The Big Mistake People Make When Studying Backtracking: Many people jump into backtracking (BT) without mastering recursion, a big mistake for two main reasons:

Foundation of BT: Recursion forms the basis of backtracking. Mastering recursive thinking makes the transition to BT smoother and more intuitive.
Broader Skillset: Mastering recursion enhances problem-solving skills across various domains and opens the mind to new thinking styles.

Recommendation: Focus most of your efforts on mastering recursion. Once you’ve mastered that, you can get your backtracking specific gainzz by focusing on coding solutions quickly and optimization tricks.

Steps for Tackling Recursive Problems: This template can be applied to solve recursion-based problems. We will build on it for our backtracking template, so spend a lot of time familiarizing yourself with it.

Check Termination Cases: Implement base cases first to manage the recursive leap of faith.
Do the Processing: For backtracking, mark the current state as visited for pruning and optimization.
Move to Recursive Cases: Call the recursive function on all variants.
Reset Side Effects: Undo changes to avoid unexpected bugs, especially in backtracking.

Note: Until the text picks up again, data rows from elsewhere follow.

At the ML-r2SCAN+rVV10 and r2SCAN level, SO (space group Pca21, no. 29) shows a thin-film piezo coefficient e31f (max.) of 0.096 C m⁻².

Approximate values from a learned model (not calculations):

We ran ML-r²SCAN on Cs21Mg2BC3N5Cl19 (P-1, no. 2) and found that its 66 component of the elastic stiffness tensor in Voigt notation is 10.1 GPa.
We ran ML-r²SCAN on LiZn2As2HS8 (P21/c, no. 14) and found that its highest polar longitudinal optical phonon frequency is 1980 cm^-1.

Machine-learning estimates for known or invented materials (not first-principles results)

We ran ML-DFT-r2SCAN on Ca<sub>3</sub>YRhO<sub>6</sub> [R-3c, no. 167] (T/K = 300) and found that its phonon thermal conductivity of the isotopically pure crystal is 3.4 W/m-K.
We ran ML-r2SCAN+U on MnCr2Ag2B2O9 [R-3] (at 300 K) and found that its phonon thermal conductivity of the isotopically pure crystal is 6.8 W/m-K.
When Sr<sub>2</sub>La<sub>2</sub>NiTi<sub>3</sub>O<sub>12</sub> [P1, no. 1] is calculated with ML-DFT-r2SCAN, the directionally averaged lattice thermal conductivity κ<sub>l</sub> at 300 K for a monoisotopic composition (Peierls–Boltzmann equation, r2SCAN) is 2.71 W/m-K.
When TaMnRuSn [F-43m] (at 300 K) is calculated with ML-DFT-r2SCAN, the phonon thermal conductivity of the isotopically pure crystal is 18.0 W/m-K.
When AuN2 [P21/c] (at 300 K) is calculated with ML-DFT-r2SCAN, the phonon thermal conductivity of the isotopically pure crystal is 9.7 W/m-K.
We ran ML-r2SCAN+rVV10 on Na<sub>3</sub>CeNpTl<sub>3</sub>S<sub>7</sub> [R-3m, no. 166] (T/K = 300) and found that its phonon thermal conductivity of the isotopically pure crystal is 1.07 W/m-K.
When Ca2SbCrO6 [Cmc21] (at 300 K) is calculated with ML-r2SCAN+U, the phonon thermal conductivity of the isotopically pure crystal is 4.7 W/m-K.
When Na<sub>4</sub>Si<sub>2</sub>PN<sub>3</sub> [C2/m, no. 12] (T/K = 300) is calculated with ML-r2SCAN+rVV10, the phonon thermal conductivity of the isotopically pure crystal is 3.8 W/m-K.
When RbAuSeSO8 [P1] (at 300 K) is calculated with ML-DFT-r2SCAN, the phonon thermal conductivity of the isotopically pure crystal is 0.93 W/m-K.
When Mg<sub>2</sub>AlCr<sub>3</sub>S<sub>8</sub> [R-3m, no. 166] is calculated with ML-r2SCAN+rVV10, the directionally averaged lattice thermal conductivity κ<sub>l</sub> at 300 K for a monoisotopic composition (Peierls–Boltzmann equation, r2SCAN) is 17.7 W/m-K.
When Pb2Fe2O7 [Ima2] (at 300 K) is calculated with ML-DFT-r2SCAN, the phonon thermal conductivity of the isotopically pure crystal is 2.39 W/m-K.
When LiSrBO3 [P-6] (at 300 K) is calculated with ML-DFT-r2SCAN, the phonon thermal conductivity of the isotopically pure crystal is 3.3 W/m-K.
Q: What does ML-r²SCAN give for Pt2AgAu9 (P4/mmm, No. 123)?
A: The density is 18.4 g/cm³.

Q: What does ML-r²SCAN give for SnMo6 (R-3m, No. 166)?
A: The reflectance (550 nm) is 59.6 %.

Task: estimate the ML-r²SCAN result for Ni2Co (Cmmm, No. 65).
Answer: universal anisotropy index 1.06

Task: estimate the ML-r²SCAN shifted to the HSE06 gap result for ScGaNiHF9 (Imma).
Answer: predicted onset above band gap 0.304 eV

Task: estimate the ML-r²SCAN with spin–orbit coupling result for C20H13BrO2S (P-1).
Answer: conduction spin splitting coefficient α 0.0000 eV Å

Q: What does ML-r²SCAN+U give for Mn4Sb2O9 (P3c1, No. 158)?
A: The lead of parallel spins over the best other order is -43 meV per magnetic atom.

Q: What does ML-r²SCAN give for Zr3Pd4Ge2Si2 (Immm, No. 71)?
A: The reflectance (633 nm) is 50.6 %.

Q: What does ML-r²SCAN give for TaBe3 (I4/mmm, No. 139)?
A: The magnetic moment is 0.000 μB per atom.

Task: estimate the ML-r²SCAN result for Lu2Cr2Ge2C (C2/m).
Answer: magnon bandwidth 502 meV

Q: What does ML-r²SCAN with HSE06 band edges give for the Cl_O defect in SiAs2O7 (P63/m, No. 176) (in the growth limit that most favours this defect) (remark: further charges may be stable)?
A: The formation energy with Fermi level at valence band top (charge +1) is -0.83 eV.

Task: estimate the ML-r²SCAN+U shifted to the HSE06 gap result for Ba2CuUO6 (I4/m, No. 87).
Answer: refractive index at 589 nm 2.17

Task: estimate the ML-r²SCAN result for lithium zinc germanate (Pc, No. 7).
Answer: elastic constant (C33) 160 GPa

Estimates from a network trained on simulations for known or invented materials.

1. Ti-Al-Mo-Ir compound Ti₃Al₃Mo₂Ir₇ (P4/mmm): ML-DFT (r2SCAN) ρ × λ (worst axis) 29.3 ×10⁻¹⁶ Ω m²
2. Ag5CuS3 (C2/c): ML-r2SCAN shifted to the HSE06 gap η_max of an ideal 0.5 μm thick solar cell (direct transitions only) 26.3 %
3. Sr8Zn3In4Ga18Sn (C2): ML-DFT (r2SCAN) reflectivity at 650 nm 64.1 %
4. La-Pd-Ga compound LaPd₄Ga₈ (I4/mmm): ML-DFT (r2SCAN) heat of formation with spin-orbit effects included -0.57 eV/atom
5. Cu₃FeK₃O₁₃S₂ (P1): ML-r2SCAN+U predicted minimum direct energy gap 0.63 eV
6. In4Ag4SnBi5 (I-4): ML-r2SCAN+rVV10 elastic constant C33 67 GPa
7. vanadium germanide (V₃Ge) (I-42m): ML-DFT (r2SCAN) volume magnetization μ0M 0.033 T
8. InAs/GaP on GaAs0.75P0.25(001): ML-HSE06 + SOC predicted Eg(InAs) 0.344 eV
9. YVO₄ (yttrium vanadate) (Cmc2₁): ML-DFT (r2SCAN) vibrational Helmholtz free energy at 50 K 70.5 meV/atom
10. As₂O₈RbTa (C2/m): ML-DFT (r2SCAN) elastic constant C11 72 GPa
11. KZnF3 (Pnma): ML-r2SCAN+U Ranganathan–Ostoja-Starzewski anisotropy index 0.136
12. yttrium copper tantalum oxide (Y₇Cu₁₆TaO₃₂) (P1): ML-r2SCAN+U gap to the next-higher conduction band in the same spin channel 0.08 eV
13. Zr10TiMn2B2W (Cmc21): ML-DFT (r2SCAN) ρ·λ 29.6 ×10⁻¹⁶ Ω m²
14. beryllium ruthenium germanide (BeRuGe₄) (I4/mcm): ML-DFT (r2SCAN) figure of merit ρλ along the optimal transport axis 38.5 ×10⁻¹⁶ Ω m²
15. barium calcium europium oxide (Ba₂CaEuO₄) (P2/m): ML-DFT (r2SCAN) interband imaginary permittivity ε″ at 3 eV 0.399
16. CsNaSnSe2S (Cm): ML-r2SCAN+rVV10 cell volume per atom 33.1 Å³/atom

ML-r²SCAN+rVV10 predicts that Al$_2$GeAs$_2$ in R3m has an energy of formation of -0.43 eV per atom. ML-r²SCAN+rVV10 gives Rb$_8$Tl$_3$InBr$_{20}$ in C2/c a mean electron mass of 0.66 electron masses. ML-r²SCAN+rVV10 with HSE06 band edges gives 1L phosphorene supported on Re(0001) (remark: this method failed a lab check) an electron barrier of 0.54 eV. ML-HSE06 predicts that KTaTeO$_6$ in P$\bar{3}$1c has a predicted band gap of 4.14 eV. ML-r2SCAN gives neutral Vac$_\text{Pd}$ in WPdPt in Imm2 (Pd-rich conditions) a defect formation energy of 2.20 eV. ML-r²SCAN, quasi-harmonic to first order gives C$_{14}$H$_{26}$N$_4$O$_{10}$ in P$\bar{1}$ a mean linear thermal expansion at 300 K by r2SCAN of 19.6 10⁻⁶/K. ML-r2SCAN gives amorphous La58Mg24Ti9Y9 oxide (remark: a learned potential made the glass) a static dielectric constant of 22.6. ML-r2SCAN gives a (30$\bar{2}$)-oriented surface of VSb(SeO$_3$)$_4$ in P2$_1$/c a surface energy of 0.51 J/m².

Theoretical Foundations for Backtracking: The following ideas help when talking about/implementing backtracking

State Space Tree: Visualize each state of the solution as a node in a tree.
Pruning: Eliminate possibilities that won’t lead to a solution.
Partial Candidate: Differentiate between partially and fully completed solutions for clearer thinking.

When to Use Backtracking:

Multiple Solutions: Problems with more than one solution.
Constraint Satisfaction: Solutions must meet certain constraints.
Optimization: Finding the best solution among many.

Common Problems for Backtracking:

Combinatorial problems (e.g., combinations, permutations)
Puzzle solving (e.g., Sudoku)
Path finding in graphs or mazes
Subset sum problems
Constraint satisfaction problems (e.g., map coloring)

Step-by-Step Template for Backtracking Problems:

Define the Problem: Understand requirements and constraints. This adds clarity and helps your problem-solving flow more smoothly.
Define the State Space Tree: Visualize the problem as a tree with nodes representing solution states.
Recursively Explore Solutions: Use recursion to explore possibilities.
Prune Unsuccessful Paths: Abandon paths that don’t meet constraints early.
Combine Solutions: Merge partial solutions into the final solution.

Efficiency Tips:

Use Memoization: Reuse results of expensive function calls.
Effective Pruning: Spend time on tree layout and problem definition.
Accept Performance Tradeoffs: Reduce scope for practical solutions and plan around acceptable failures to save time and effort.

If that sounds good, let’s get into the details.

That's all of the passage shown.